More than a fourth of sub-Saharan Africans are living in hunger

ROME, Italy — THE UN’s food agency admitted yesterday it was “losing the battle” against hunger in sub-Saharan Africa, where there are 64 million more chronically undernourished people than there

were 20 years ago.

“The situation in Sub-Saharan Africa is a great cause for concern,” said Jomo Sundaram, FAO assistant director general, as the Rome-based agency warned that more needs to be done to tackle hunger in the poverty-struck region.

Troubled by political instability and severe food distribution problems, the region has the highest percentage of hungry people in the world, the Food and Agricultural Organisation (FAO) said in its 2012 report on food insecurity.

“We are losing the battle in sub-Saharan Africa, where the numbers of hungry are up 64 million,” FAO head Jose Graziano da Silva said at a press conference.

While global hunger levels on the whole are down to just under 870 million, the number of sufferers in sub-Saharan Africa has shot up from 170 million in 1990-92 to 234 million in 2010-12, affecting some 27 per cent of

the population.

“Many sub-Saharan Africa countries have political and infrastructural problems which hamper distribution of food, particularly those which depend on imports or are affected by price

spikes,” said FAO statistician Carlo Cafiero.

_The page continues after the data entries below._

hybrid DFT (HSE06) predicts that Pt8Ni(100) in I4/mmm, no. 139 (16.5-Å-thick slab) has a calculated band gap of 0.0 eV. hybrid DFT (HSE06) gives HgZn2Te3(010) in Cc, no. 9 (6.6-Å-thick slab) an average nearest-neighbor distance of 2.634 Å, a film thickness measured between the outermost atomic centers of 4.677 Å and a shortest interatomic distance of 2.591 Å. r²SCAN+rVV10 gives a (100) slab of copper(II) tantalate (CuTa2O6) in P-1, no. 2 (14.6-Å-thick slab) (remark: not the ground state; doubtful: it includes the strain energy of another functional's geometry) a surface energy per unit area of 1.1 J m-2. hybrid DFT (HSE06) predicts that the neutral nitrogen interstitial in Li2IrSi3 in P6_3/mmc, no. 194 (36-atom host supercell) has a density of states within about 0.4 eV of the Fermi energy of 0.207 states/eV per atom. DFT (LDA) gives a silicon atom occupying an oxygen lattice site (5-fold site) in Sr2PbO4-type cadmium stannate (site fraction 1/16) (remark: doubtful: it includes the strain energy of another functional's geometry) a substitutional energy of 6.9 eV. AM05 predicts that Tl2ZrF6(10-10) in P-3m1, no. 164 (15.8-Å-thick slab) has an ionization potential of 7.2 eV. hybrid DFT (HSE06) gives RbGaPH in P3m1, no. 156 a calculated maximum gap around the Fermi energy of 2.569 eV and a calculated highest occupied to lowest unoccupied eigenvalue gap of 2.569 eV. hybrid DFT (HSE06) predicts that the (110) surface of Ru2ZnAl3 in P4/mmm (8.8 Å film) (remark: doubtful: it includes the strain energy of another functional's geometry) has a surface energy per unit area of 1.8 J m-2. PET-OMat-S+D3(BJ) (machine-learned potential) gives a neutral Sn interstitial in Hf4SnSe10 in C2/m (30-atom cell, from the pure elements) a formation energy E_f of 0.1 eV. SevenNet-l3i5 (machine-learned potential) predicts that Co3NiPt4 in P1, no. 1 has a bulk modulus B of 239 GPa. SCAN+rVV10 gives NbPd(101) in P4/mmm, no. 123 (6.9-Å-thick slab) a work function Φ of 4.7 eV. rev-vdW-DF2 predicts that neutral hafnium on the antimony site in Hf2CSb in P6_3/mmc, no. 194 (32-atom host supercell, chemical potentials taken from the elemental phases) (remark: doubtful: it includes the strain energy of another functional's geometry) has a formation energy E_f of 2.3 eV.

Computed values

time-dependent r2SCAN run on Heusler AlFe₂V finished: main EELS peak energy (TDDFT) = 22.9 eV
r2SCAN run on hexagonal CFe₃ (P6₃22), (202̄1) slab finished: work function φ = 4.18 eV
r2SCAN run on Lu2(CN2)3 (R-3c) finished: high-frequency dielectric constant ε_∞ (r2SCAN) = 3.63
r2SCAN run on weberite-type O₇TaY₃ (C222₁) finished: low-frequency dielectric constant = 22.7
HSE06 run on tetragonal GeO₄Pb₂ (P4₂/mbc) finished: calculated energy band gap = 2.94 eV
a model fitted to full electron-phonon transport (PBEsol, on bands fitted to HSE06's, with spin-orbit coupling) run on Ga2AlN3 (Cmc21), carriers: holes finished: maximum p-type power factor (direction-averaged, from a model fitted to full matrix elements) = 29 μW/(cm K²)
r2SCAN+rVV10 run on tetragonal P₂Pa (P4/nmm) finished: shear elastic modulus = 69 GPa, Young's modulus = 176 GPa
r2SCAN, for the best-conducting or the mean polarisation run on orthorhombic AlMn₃V₂ (Cmmm) (remark: above a zero of ε1 at 0.96 eV that is too damped to count) finished: lowest plasmon excitation energy (polarization-averaged or polarized along the best-conducting direction) = 16.17 eV
HSE06 run on tetragonal Ag₂GeTe₄Zn (I4̄) finished: calculated energy band gap = 0.87 eV
DD-r2SCANH run on CaTiN2 (P4/nmm) finished: energy by which the lowest direct gap exceeds the band gap with the DD-r2SCANH functional = 0.00 eV
r2SCAN+rVV10 run on orthorhombic S₅Tl₂ (P2₁2₁2₁) finished: calculated energy band gap = 1.82 eV [lab value: S5Tl2 (phase not stated): band gap 1.5 eV]
r2SCAN run on hexagonal CSi₃Ti₅ (P6₃/mcm) finished: V/N = 13.8 Å³ per atom
r2SCAN run on orthorhombic AuIn₂Y (Cmcm) finished: total magnetic moment per atom = 0.00 Bohr magnetons per atom
HSE06 run on orthorhombic HfPS (Immm) finished: total magnetic moment per atom = 0.00 Bohr magnetons per atom
Boltzmann equation in r2SCAN+rVV10 run on Cu2HgGeTe3S (Cm) finished: off-diagonal share of the phonon thermal conductivity at 300 K (r2SCAN including dispersion interactions) = 3.99 %, mean relative phonon linewidth at 300 K (dispersion-corrected r2SCAN) = 2.9 %
Boltzmann equation in the hybrid HSE06 run on trigonal F₆MgNi₂ (P3̄1m) (remark: without scattering by spins) finished: highest-to-lowest directional ratio of lattice thermal conductivity κ_l at 300 K obtained by solving the BTE with HSE06 = 1.28, LTC in the most thermally resistive direction at 300 K from the phonon Boltzmann equation at the HSE06 level = 7.92 W/m-K, mean phonon thermal conductivity at 300 K from Boltzmann transport with the HSE06 hybrid functional = 9.41 W/m-K, κ_l,avg (HSE06, T = 300 K, grain size 20 nm) = 4.89 W/m-K
r2SCAN+rVV10 run on rhombohedral Au₃La₃Ni (R3̄) finished: E_f = -0.71 eV per atom
HSE06 with spin-orbit coupling where it matters, averaged at 300 K, over all directions run on defect chalcopyrite Ga₂Te₄Zn finished: direction-averaged hole mass from HSE06 = 0.53 mₑ
r2SCAN run on monoclinic As₂FeV (P2₁/m) finished: largest atomic magnetic moment = 2.58 μB, μ_0M_s = 0.00 T, abs(P(E_F)) = 0.00 %, FM stabilisation energy against the most favourable competing order = -64 meV per magnetic atom
perturbation theory (r2SCAN) run on hexagonal BaCF₂O₃Zn (P6₃/m) finished: ε_∞ (AMSET input) = 2.8
r2SCAN run on tetragonal Al₃Ti₂Zn₃ (P4mm) finished: E_f = -0.39 eV per atom
harmonic phonons in HSE06 (with PBEsol+U's Born charges) run on orthorhombic CaO₃V (Pnma) finished: HSE06 rms displacement of O along one axis at 298 K = 0.078 Å, average O phonon frequency (HSE06) = 423 cm⁻¹
r2SCAN run on tetragonal Fe₅Ga₃Ge₂ (P4/mmm), NM calculation finished: ρ_calc = 9.09 g/cm3, cohesive energy E_c = 3.73 eV per atom, Fermi-level density of states = 0.965 per eV per atom
AMSET (on r2SCAN's bands) run on Na2GeS3 (P21/c) finished: electron drift mobility in the photodiode = 7.2 cm²/(V s), mobility μ_p of holes in the photodiode material = 7.4 cm²/(V s)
{"compound": "MnAlSi(100) slab", "space_group": "P4/nmm", "system": "9.5 Å film", "method": "r²SCAN", "net magnetic moment μ [Bohr magnetons per atom]": 0.83}
{"compound": "NbRu2Fe", "space_group": "P4/mmm", "method": "LDA (VWN)", "net magnetic moment μ [Bohr magnetons per atom]": 0.99}
{"compound": "Ir3Co", "space_group": "Imm2", "system": "(100) surface, 4.0 Å film", "method": "r²SCAN", "net magnetic moment μ [Bohr magnetons per atom]": 0.96}
{"compound": "NiPt", "system": "(001) surface slab, about 8 Å thick, with Co for the outermost Ni", "method": "r²SCAN", "net magnetic moment μ [Bohr magnetons per atom]": 0.97}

“The amount of food that they manage to produce and import is also lower than other regions, meaning there is less food to be had,” he said.

While economic growth alone “is unlikely to make a significant impact on hunger reduction”, the FAO stressed that agricultural growth

is key.

Carlos Sere, head development strategist at the UN’s International Fund for Agricultural development (IFAD), said studies “show growth in the agricultural sector has five times the impact of growth in other sectors (on hunger)”.

According to the FAO’s 2012 report on food insecurity, agricultural growth reduces poverty among the poorest of the poor — and in sub-Saharan Africa, it is “11 times more effective” than other economic growth projects.

“In agriculture-based economies — most of them in sub-Saharan Africa — agriculture contributes significantly to economic growth,” it said. As the poor are mostly concentrated in rural areas, it can also help reduce poverty.

But any push to boost agricultural growth must be inclusive, Sere said, because many food producers

in the affected regions are small holders.

“We have large numbers of people in hunger-struck regions managing their own resources. We need agricultural growth to be based on an inclusive model, a sustainable one,” which requires great public and private investment, he said.

“The development model we’re talking about is very different from the sort of mass production seen in America and Europe,

but we certainly have the technologies and international organisations to make it happen,” he said.

The FAO also stressed that targeting women, as well as small holders, would help fight hunger, “because when women have more control over household income, more money tends to be spent on items that improve nutrition and health”.

In September, the United States and other G8 nations announced that they were expanding a programme to lift 50 million people in sub-Saharan Africa out of poverty and hunger within the next decade.

More than 60 companies pledged some $4 billion (3.09 billion euros) in private business commitments to help build seed, fertiliser or small-scale irrigation firms.